(Aim of the exercise) According to the notes on Phaethon's ride, into which river did Phaethon's body fall?

(Extracted text)

Greek Mythology Notes

Phaethon's Ride

concept
Φαέθοντος Ἅρμα
hubris, catastrophe

The myth of Helios's son who drove the sun chariot across the sky, lost control, and was struck down by Zeus to prevent the earth from burning.

The Myth

Phaethon was the son of Helios, the sun god, and the Oceanid Clymene. Mocked by his peers for claiming divine parentage, he travelled to his father's golden palace in the east. Helios, overjoyed, swore by the river Styx to grant any wish. Phaethon demanded to drive the sun chariot for a single day. Helios begged him to choose anything else — the horses were too powerful for any mortal — but the oath was unbreakable. At dawn, Phaethon mounted the chariot. The four horses, sensing a lighter hand on the reins, bolted. The chariot careened too close to earth, scorching the land (creating the Sahara Desert, the Greeks believed) and too far away, freezing other regions. Mountains caught fire, rivers boiled, and the earth cried out to Zeus. Zeus hurled a thunderbolt, killing Phaethon. His body fell blazing into the river Eridanus (the Po). His sisters, the Heliades, wept until the gods transformed them into poplar trees whose tears became amber.

(Supplied information)
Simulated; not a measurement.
{"formula": "BeI2", "space_group": "Ibam", "property": "Seebeck coefficient against doping and temperature", "of": {"carriers": "electrons"}, "method": {"name": "Boltzmann equation at a constant relaxation time, on HSE06's bands with spin–orbit coupling, as our own script fitted them to its levels and r²SCAN's", "program": "The DFT code and BoltzTraP2 26.3.1", "known_error": "In our only tests with gaps over 1 eV in r²SCAN, on three oxides and TiCoSb, whose gaps reach 2.2 eV, it fell short of all 14 measured coefficients, typically by a third."}, "notes": ["BoltzTraP2 interpolated the bands from 196 k-points that symmetry leaves distinct, and misses further points near the edges by about 1 meV.", "Each mass is that of one parabolic band with as many electrons and the same conductivity or Seebeck coefficient.", "The values without an axis are for grains of all orientations side by side.", "While one sign of carrier conducts, the coefficient depends on how the relaxation time changes with energy, and not on its length. The second set of values has scattering in proportion to the density of states, which in doped crystals missed measurements by more, nearly always falling short, and sometimes had the wrong sign.", "The highest power factor is sought among the dopings of 10¹⁷ to 10²¹ per cm³ that give the coefficient the carriers' own sign, and leave the Fermi level within 0.5 eV of the gap.", "Doping only moves the Fermi level in the static crystal's bands, which is crude at 10²¹ per cm³. Phonon drag and polarons are left out, and whether the crystal can be so doped or so heated isn't calculated.", "The remaining notes are on the crystal's structure and ground state.", "A real form can lie above another if it is made at high pressure or temperature. DFT can also misrank two forms, as r²SCAN puts rutile above anatase, and hcp Co above bcc.", "The gap of a halide in r²SCAN+rVV10 is typically 25 to 35% too narrow, by our tests.", "With spin–orbit coupling a gap in r²SCAN+rVV10 is usually too narrow, so it needn't be nearer the real one than the gap without."], "caution": "The crystal's structure or ground state is in some doubt; see the notes after the results.", "structure": {"cell": {"a": 5.985, "b": 11.329, "c": 6.01}, "sites": [["Be", "4a", 0, 0, 0.25], ["I", "8j", 0.224, 0.1186, 0]], "relaxed_in": "r²SCAN+rVV10", "starting_structure": "a measured one from the Crystallography Open Database"}, "values": {"net_doping_per_cm3": [1e+18, 1e+19, 1e+20, 1e+21], "seebeck_coefficient_microvolt_per_K": {"300 K": [-533, -336, -148, -38], "600 K": [-614, -416, -223, -75], "900 K": [-666, -468, -273, -109]}, "seebeck_coefficient_with_scattering_by_density_of_states_microvolt_per_K": {"300 K": [-499, -304, -125, -15], "600 K": [-578, -380, -187, -34], "900 K": [-620, -422, -226, -55]}, "seebeck_coefficient_by_axis_microvolt_per_K": {"a": {"300 K": [-529, -332, -143, -33], "600 K": [-607, -409, -216, -67], "900 K": [-657, -459, -264, -102]}, "b": {"300 K": [-535, -337, -148, -34], "600 K": [-611, -413, -218, -65], "900 K": [-657, -459, -263, -93]}, "c": {"300 K": [-539, -342, -158, -49], "600 K": [-631, -433, -240, -95], "900 K": [-691, -493, -298, -132]}}, "conductivity_over_relaxation_time_1e18_per_ohm_m_s": {"300 K": [0.032, 0.32, 3.2, 30], "600 K": [0.031, 0.31, 3.1, 30], "900 K": [0.031, 0.31, 3.1, 29]}, "conductivity_over_relaxation_time_by_axis_1e18_per_ohm_m_s": {"a": {"300 K": [0.041, 0.41, 4.0, 34], "600 K": [0.039, 0.39, 3.8, 33], "900 K": [0.037, 0.37, 3.6, 32]}, "b": {"300 K": [0.033, 0.33, 3.3, 29], "600 K": [0.033, 0.33, 3.2, 28], "900 K": [0.031, 0.31, 3.1, 26]}, "c": {"300 K": [0.021, 0.21, 2.1, 28], "600 K": [0.023, 0.23, 2.3, 28], "900 K": [0.024, 0.24, 2.5, 29]}}, "fermi_level_above_the_conduction_band_bottom_eV": {"300 K": [-0.1, -0.04, 0.04, 0.28], "600 K": [-0.25, -0.12, 0.01, 0.27], "900 K": [-0.41, -0.23, -0.04, 0.25]}, "conductivity_mass_in_electron_masses": {"300 K": [0.89, 0.89, 0.89, 0.93], "600 K": [0.9, 0.9, 0.9, 0.95], "900 K": [0.92, 0.92, 0.92, 0.98]}, "seebeck_mass_in_electron_masses": {"300 K": [1.4, 1.4, 1.3, 1.3], "600 K": [1.3, 1.3, 1.3, 1.3], "900 K": [1.3, 1.3, 1.3, 1.3]}, "highest_power_factor_over_relaxation_time_1e10_W_per_m_K2_s": {"300 K": 7.0, "600 K": 18, "900 K": 35}, "doping_at_that_power_factor_per_cm3": {"300 K": 1e+20, "600 K": 3e+20, "900 K": 8e+20}, "seebeck_coefficient_at_that_power_factor_microvolt_per_K": {"300 K": -148, "600 K": -131, "900 K": -120}, "gap_of_these_bands_eV": 4.39}, "ground_state": {"method": "r²SCAN+rVV10", "program": "dft", "energy_above_hull_meV_per_atom": 13, "magnetic_order": "none"}, "notes_on_the_results": {"notes": ["The bands are r²SCAN's, corrected by a fit to HSE06's own levels at 47 k-points. Near the edges the fit misses a point that is left out of it by about 5 meV, on average.", "The bands have a gap of 4.39 eV, against a gap of 3.91 eV in r²SCAN with spin–orbit coupling.", "Within 0.3 eV of their bottom, the conduction bands have minima at a point near k = (0, 1, 0.14) (2 valleys) and at Γ (one valley, 0.20 eV higher). Here k is in the reciprocal axes of the conventional cell. Valleys with a barrier of under 15 meV between them count as one.", "The remaining notes are on the crystal's structure and ground state.", "The crystal lies 13 meV per atom above another structure of this formula, a measured one (COD 1526855) in space group I4_1/acd."]}, "run_times": {"this_property": ["r²SCAN single point, 2 runs (6 atoms): 6 s (48 k-points) and 10 s (200 k-points) on 4 vCPUs (AMD EPYC).", "r²SCAN single point with band energies, 3 runs (6 atoms, 48 k-points): from 6 s (bands at 11 k-points) to 11 s (bands at 77 k-points) on 4 vCPUs (AMD EPYC), summing to 24 s.", "r²SCAN+SOC single point with band energies, 4 runs (6 atoms, 48 k-points): from 10 s (bands at 24 k-points) to 29 s (bands at 120 k-points) on 16 vCPUs (Intel Xeon), summing to 72 s.", "r²SCAN+SOC single point with band energies (6 atoms, 48 k-points, bands at 11 k-points): 20 s on 4 vCPUs (Intel Xeon).", "Gaussian-process model of a hybrid's correction to the bands, 3 runs: 1 s each on 4 vCPUs (AMD EPYC), summing to 3 s.", "HSE06+SOC single point with band energies, 2 runs (6 atoms, 32 k-points, light settings): 78 s (bands at 16 k-points) and 1.9 min (bands at 20 k-points) on 16 vCPUs (Intel Xeon).", "BoltzTraP2, band interpolation and Boltzmann transport (6 atoms, 8 bands, 196 irreducible k-points): 4 s on 4 vCPUs (AMD EPYC).", "BoltzTraP2, band interpolation and search for valleys (6 atoms, 8 bands, 196 irreducible k-points): 2 s on 4 vCPUs (AMD EPYC).", "Together these used 75 vCPU-minutes."]}}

(Written answer) The river Eridanus (the Po).